Dick Pleasants
When it comes to radio personalities, Boston has had more than its fair share of unforgettable characters manning the airwaves over the decades. And as a result of their entertaining, informing and otherwise capturing the attention of the masses in their varied voices and styles – not to mention some of their on-air antics – their names are as indelibly etched on their listeners’ brains as their radio stations’ call letters, be they WMEX, WBCN, WGBH, WILD, WBUR, WBZ or…whatever.
For example, anyone who’s listened to Boston-area rock or jazz radio from the mid-‘50s onward will probably recognize some of these names: Dale Dorman, Dick Summer, Eric Jackson, Bob Clayton, Bruce Bradley, John Garabedian, Arnie “Woo Woo” Ginsburg, Dave Maynard, ChaChi Loprete, Matt Siegel, “Symphony Sid”, Sunny Joe White, Charles Laquidara, “the Woofa-Goofa”, Mark Parenteau, Oedipus, “Little Walter”, Ron Robin, “Skippy White”, Tommy Hadges, Carter Alan, Larry Justice, Ken Shelton, Sabby Lewis.

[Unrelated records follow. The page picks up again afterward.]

First-principles data

monoclinic GdNbO₄ [C2/c] by DFT (r2SCAN) (remark: without scattering by spins) → lattice thermal conductivity along a at 300 K by the Boltzmann equation in r2SCAN 4.90 W/(m K), lattice thermal conductivity along b at 300 K by the Boltzmann equation in r2SCAN 3.85 W/(m K), lattice thermal conductivity along c at 300 K by the Boltzmann equation in r2SCAN 4.95 W/(m K), mean lattice thermal conductivity with one isotope of each element at 300 K by the Boltzmann equation in r2SCAN 4.65 W/(m K), lattice thermal conductivity in its best direction at 300 K by the Boltzmann equation in r2SCAN 5.18 W/(m K)
La3BiO7 [Cmcm] by DFT (r2SCAN) → lattice thermal conductivity along a at 300 K by the Boltzmann equation in r2SCAN 2.38 W/(m K), lattice thermal conductivity along b at 300 K by the Boltzmann equation in r2SCAN 3.00 W/(m K), lattice thermal conductivity along c at 300 K by the Boltzmann equation in r2SCAN 4.30 W/(m K), free path beyond which half of the heat is carried at 300 K by the Boltzmann equation in r2SCAN 35.4 nm, mean lattice thermal conductivity with one isotope of each element at 300 K by the Boltzmann equation in r2SCAN 3.23 W/(m K), share of the heat-carrying phonons' scattering that is by four-phonon collisions at 300 K by the Boltzmann equation in r2SCAN 15.6 %
tetragonal ordered Mg₀.₅Cd₀.₂₅Zn₀.₂₅Se [I4̄2m] by DFT (r2SCAN) → lattice thermal conductivity along a at 300 K by the Boltzmann equation in r2SCAN 8.10 W/(m K), lattice thermal conductivity along b at 300 K by the Boltzmann equation in r2SCAN 8.10 W/(m K), lattice thermal conductivity along c at 300 K by the Boltzmann equation in r2SCAN 6.57 W/(m K), free path beyond which half of the heat is carried at 300 K by the Boltzmann equation in r2SCAN 113.5 nm, mean lattice thermal conductivity with one isotope of each element at 300 K by the Boltzmann equation in r2SCAN 7.89 W/(m K), share of the heat-carrying phonons' scattering that is by four-phonon collisions at 300 K by the Boltzmann equation in r2SCAN 16.0 %
monoclinic ordered ZnGeAs₀.₅P₁.₅ [C2] by DFT (r2SCAN) → lattice thermal conductivity along a at 300 K by the Boltzmann equation in r2SCAN 27.49 W/(m K), lattice thermal conductivity along b at 300 K by the Boltzmann equation in r2SCAN 25.81 W/(m K), lattice thermal conductivity along c at 300 K by the Boltzmann equation in r2SCAN 29.73 W/(m K), free path beyond which half of the heat is carried at 300 K by the Boltzmann equation in r2SCAN 360.3 nm, mean lattice thermal conductivity with one isotope of each element at 300 K by the Boltzmann equation in r2SCAN 29.47 W/(m K), share of the heat-carrying phonons' scattering that is by four-phonon collisions in r2SCAN at 300 K 7.32 %
Sr2SiO3Cl2 [I4/m] by DFT (r2SCAN) → lattice thermal conductivity along a at 300 K by the Boltzmann equation in r2SCAN 0.95 W/(m K), lattice thermal conductivity along b at 300 K by the Boltzmann equation in r2SCAN 0.95 W/(m K), lattice thermal conductivity along c at 300 K by the Boltzmann equation in r2SCAN 1.08 W/(m K), free path beyond which half of the heat is carried at 300 K by the Boltzmann equation in r2SCAN 10.5 nm, mean lattice thermal conductivity with one isotope of each element at 300 K by the Boltzmann equation in r2SCAN 1.00 W/(m K), share of the heat-carrying phonons' scattering that is by four-phonon collisions at 300 K by the Boltzmann equation in r2SCAN 16.1 %
tetragonal Ag₂BeGeO₄ [I4̄] by DFT (r2SCAN) → lattice thermal conductivity along a at 300 K by the Boltzmann equation in r2SCAN 1.94 W/(m K), lattice thermal conductivity along b at 300 K by the Boltzmann equation in r2SCAN 1.94 W/(m K), lattice thermal conductivity along c at 300 K by the Boltzmann equation in r2SCAN 1.31 W/(m K), free path beyond which half of the heat is carried at 300 K by the Boltzmann equation in r2SCAN 3.6 nm, mean lattice thermal conductivity with one isotope of each element at 300 K by the Boltzmann equation in r2SCAN 1.74 W/(m K), share of the heat-carrying phonons' scattering that is by four-phonon collisions at 300 K by the Boltzmann equation in r2SCAN 31.9 %
TaNbO4 [C2/m] by DFT (r2SCAN) → lattice thermal conductivity along a at 300 K by the Boltzmann equation in r2SCAN 9.90 W/(m K), lattice thermal conductivity along b at 300 K by the Boltzmann equation in r2SCAN 14.74 W/(m K), lattice thermal conductivity along c at 300 K by the Boltzmann equation in r2SCAN 9.51 W/(m K), free path beyond which half of the heat is carried at 300 K by the Boltzmann equation in r2SCAN 59.2 nm, mean lattice thermal conductivity with one isotope of each element at 300 K by the Boltzmann equation in r2SCAN 11.26 W/(m K), share of the heat-carrying phonons' scattering that is by four-phonon collisions at 300 K by the Boltzmann equation in r2SCAN 4.8 %
LaPaS4 [R-3m] by DFT (r2SCAN) → lattice thermal conductivity along a at 300 K by the Boltzmann equation in r2SCAN 6.19 W/(m K), lattice thermal conductivity along b at 300 K by the Boltzmann equation in r2SCAN 6.19 W/(m K), lattice thermal conductivity along c at 300 K by the Boltzmann equation in r2SCAN 5.22 W/(m K), free path beyond which half of the heat is carried at 300 K by the Boltzmann equation in r2SCAN 112.7 nm, mean lattice thermal conductivity with one isotope of each element at 300 K by the Boltzmann equation in r2SCAN 5.88 W/(m K), share of the heat-carrying phonons' scattering that is by four-phonon collisions at 300 K by the Boltzmann equation in r2SCAN 5.1 %
tetragonal AgPN₂ [I4̄2d] by DFT (r2SCAN) → lattice thermal conductivity along a at 300 K by the Boltzmann equation in r2SCAN 15.03 W/(m K), lattice thermal conductivity along b at 300 K by the Boltzmann equation in r2SCAN 15.03 W/(m K), lattice thermal conductivity along c at 300 K by the Boltzmann equation in r2SCAN 14.66 W/(m K), free path beyond which half of the heat is carried at 300 K by the Boltzmann equation in r2SCAN 119.3 nm, mean lattice thermal conductivity with one isotope of each element at 300 K by the Boltzmann equation in r2SCAN 14.96 W/(m K), share of the heat-carrying phonons' scattering that is by four-phonon collisions at 300 K by the Boltzmann equation in r2SCAN 21.0 %
chalcopyrite LiAlTe₂ by DFT (r2SCAN) → lattice thermal conductivity along a at 300 K by the Boltzmann equation in r2SCAN 6.39 W/(m K), lattice thermal conductivity along b at 300 K by the Boltzmann equation in r2SCAN 6.39 W/(m K), lattice thermal conductivity along c at 300 K by the Boltzmann equation in r2SCAN 8.56 W/(m K), free path beyond which half of the heat is carried at 300 K by the Boltzmann equation in r2SCAN 114.1 nm, mean lattice thermal conductivity with one isotope of each element at 300 K by the Boltzmann equation in r2SCAN 7.42 W/(m K), share of the heat-carrying phonons' scattering that is by four-phonon collisions at 300 K by the Boltzmann equation in r2SCAN 14.6 %
CdZnSeS [R3m] by r²SCAN+rVV10 → lattice thermal conductivity along a at 300 K by the Boltzmann equation in r2SCAN 5.04 W/(m K), lattice thermal conductivity along b at 300 K by the Boltzmann equation in r2SCAN 5.04 W/(m K), lattice thermal conductivity along c at 300 K by the Boltzmann equation in r2SCAN 5.34 W/(m K), free path beyond which half of the heat is carried at 300 K by the Boltzmann equation in r2SCAN 80.0 nm, mean lattice thermal conductivity with one isotope of each element at 300 K by the Boltzmann equation in r2SCAN 5.24 W/(m K), share of the heat-carrying phonons' scattering that is by four-phonon collisions at 300 K by the Boltzmann equation in r2SCAN 25.0 %
Cd3BeTe4 [P-43m] by r²SCAN+rVV10 → lattice thermal conductivity along a at 300 K by the Boltzmann equation in r2SCAN 4.49 W/(m K), lattice thermal conductivity along b at 300 K by the Boltzmann equation in r2SCAN 4.49 W/(m K), lattice thermal conductivity along c at 300 K by the Boltzmann equation in r2SCAN 4.49 W/(m K), free path beyond which half of the heat is carried at 300 K by the Boltzmann equation in r2SCAN 68.8 nm, mean lattice thermal conductivity with one isotope of each element at 300 K by the Boltzmann equation in r2SCAN 4.58 W/(m K), share of the heat-carrying phonons' scattering that is by four-phonon collisions at 300 K by the Boltzmann equation in r2SCAN 21.6 %
ScInS3 [Cmc21] by r²SCAN+rVV10 → lattice thermal conductivity along a at 300 K by the Boltzmann equation in r2SCAN 8.15 W/(m K), lattice thermal conductivity along b at 300 K by the Boltzmann equation in r2SCAN 1.40 W/(m K), lattice thermal conductivity along c at 300 K by the Boltzmann equation in r2SCAN 5.92 W/(m K), free path beyond which half of the heat is carried at 300 K by the Boltzmann equation in r2SCAN 59.0 nm, mean lattice thermal conductivity with one isotope of each element at 300 K by the Boltzmann equation in r2SCAN 5.17 W/(m K), share of the heat-carrying phonons' scattering that is by four-phonon collisions at 300 K by the Boltzmann equation in r2SCAN 12.0 %
tetragonal Li₂ZnSiTe₄ [I4̄2m] by DFT (r2SCAN) → lattice thermal conductivity along a at 300 K by the Boltzmann equation in r2SCAN 6.95 W/(m K), lattice thermal conductivity along b at 300 K by the Boltzmann equation in r2SCAN 6.95 W/(m K), lattice thermal conductivity along c at 300 K by the Boltzmann equation in r2SCAN 3.26 W/(m K), free path beyond which half of the heat is carried at 300 K by the Boltzmann equation in r2SCAN 56.0 nm, mean lattice thermal conductivity with one isotope of each element at 300 K by the Boltzmann equation in r2SCAN 5.94 W/(m K), share of the heat-carrying phonons' scattering that is by four-phonon collisions at 300 K by the Boltzmann equation in r2SCAN 15.6 %
tetragonal ordered Mg₀.₅Hg₀.₂₅Cd₀.₂₅Se [I4̄2m] by r²SCAN+rVV10 → lattice thermal conductivity along a at 300 K by the Boltzmann equation in r2SCAN 2.21 W/(m K), lattice thermal conductivity along b at 300 K by the Boltzmann equation in r2SCAN 2.21 W/(m K), lattice thermal conductivity along c at 300 K by the Boltzmann equation in r2SCAN 1.28 W/(m K), free path beyond which half of the heat is carried at 300 K by the Boltzmann equation in r2SCAN 14.8 nm, mean lattice thermal conductivity with one isotope of each element at 300 K by the Boltzmann equation in r2SCAN 1.93 W/(m K), share of the heat-carrying phonons' scattering that is by four-phonon collisions at 300 K by the Boltzmann equation in r2SCAN 27.0 %
Ba3Ga2N4 [Pnna] by DFT (r2SCAN) → lattice thermal conductivity along a at 300 K by the Boltzmann equation in r2SCAN 1.66 W/(m K), lattice thermal conductivity along b at 300 K by the Boltzmann equation in r2SCAN 3.10 W/(m K), lattice thermal conductivity along c at 300 K by the Boltzmann equation in r2SCAN 1.40 W/(m K), free path beyond which half of the heat is carried at 300 K by the Boltzmann equation in r2SCAN 7.6 nm, mean lattice thermal conductivity with one isotope of each element at 300 K by the Boltzmann equation in r2SCAN 2.09 W/(m K), share of the heat-carrying phonons' scattering that is by four-phonon collisions at 300 K by the Boltzmann equation in r2SCAN 6.5 %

Calculated properties

PBEsol ΔSCF on r2SCAN+rVV10 geometries gives a surface Si atom (bonded to 4 Ni and Si, and to N of the adsorbate; level with the adsorbate-free surface's top heavy atom) beside intact adsorbed Co(CO)3(NO) on clean (010) face of orthorhombic NiSi (Pnma, shortest axis b) (θ = 0.89 nm⁻²) (remark: its lab check passed, but had no case like this; the thin slab distorts; the surface is metastable, as it has a lower form; partly dissociated, with a bond stretched by over 18%; a bond of the surface opens) a core-level Si 2p3/2 binding energy (from the Fermi level, calibrated to one measured line) of 99.71 eV and a core-level Si 2p3/2 binding-energy shift (relative to the substrate's own line) of -0.06 eV.

PBEsol ΔSCF on r2SCAN+rVV10 geometries predicts that a Si atom (in Cl3Si; bonded to 3 Cl, and to 2 Mo of the surface) of the adsorbed product of the step SiCl4 → SiCl3* + Cl* on clean (110) surface of molybdenum (θ = 0.89 nm⁻²) (remark: its lab check passed, but had no case like this; the product may have lower forms) has a core-level Si 2p3/2 binding energy (from the Fermi level, calibrated to one measured line) of 101.17 eV.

And anyone who’s listened to Boston-area folk radio from the mid-‘70s onward will definitely recognize this one: Dick Pleasants.
OVERVIEW
With his famously self-effacing delivery and honeyed baritone, Pleasants was New England’s premier folk-music radio host for the better part of four decades, the link between the region’s wildly eclectic folk scene and his listeners’ eager ears. During his 25 years at WGBH in Boston and nearly 15 at UMass Boston-based WUMB, he was an indefatigable supporter of the genre itself and both established artists and up-and-coming ones, instrumental in helping them maintain and gain the exposure they needed to propel their careers, much in the way Manny Greenhill of Folklore Productions was in his 40-odd years running that company.
In a January 2023 interview with The Boston Globe, singer-songwriter Chris Smither described Pleasants as the critical “third leg” any music scene needs to sustain itself – meaning a supportive radio station – with the other two legs being entry-level venues and a supportive local newspaper. “Dick personified that third leg,’’ he said. “Appearing on his radio shows was something beginning artists aspired to. He was a benchmark, a sign that you had achieved a certain status.’’
MUSICAL BEGINNINGS, EARLY PASSION FOR RADIO
Born Richard Ewing Pleasants in Boston on January 28, 1947, and raised in Groton, Massachusetts, he was the third of four siblings and his parents, Richard and Helen, introduced him to folk music at a very early age – in an especially memorable way. “Pete Seeger stayed at my house when I was three,” Pleasants told The Boston Globe in 1984. “My father, who taught French at Groton School, was doing something with the lecture circuit there when they hired Seeger, who had hardly any money at all, but was really important musically at that point [i.e. 1950].”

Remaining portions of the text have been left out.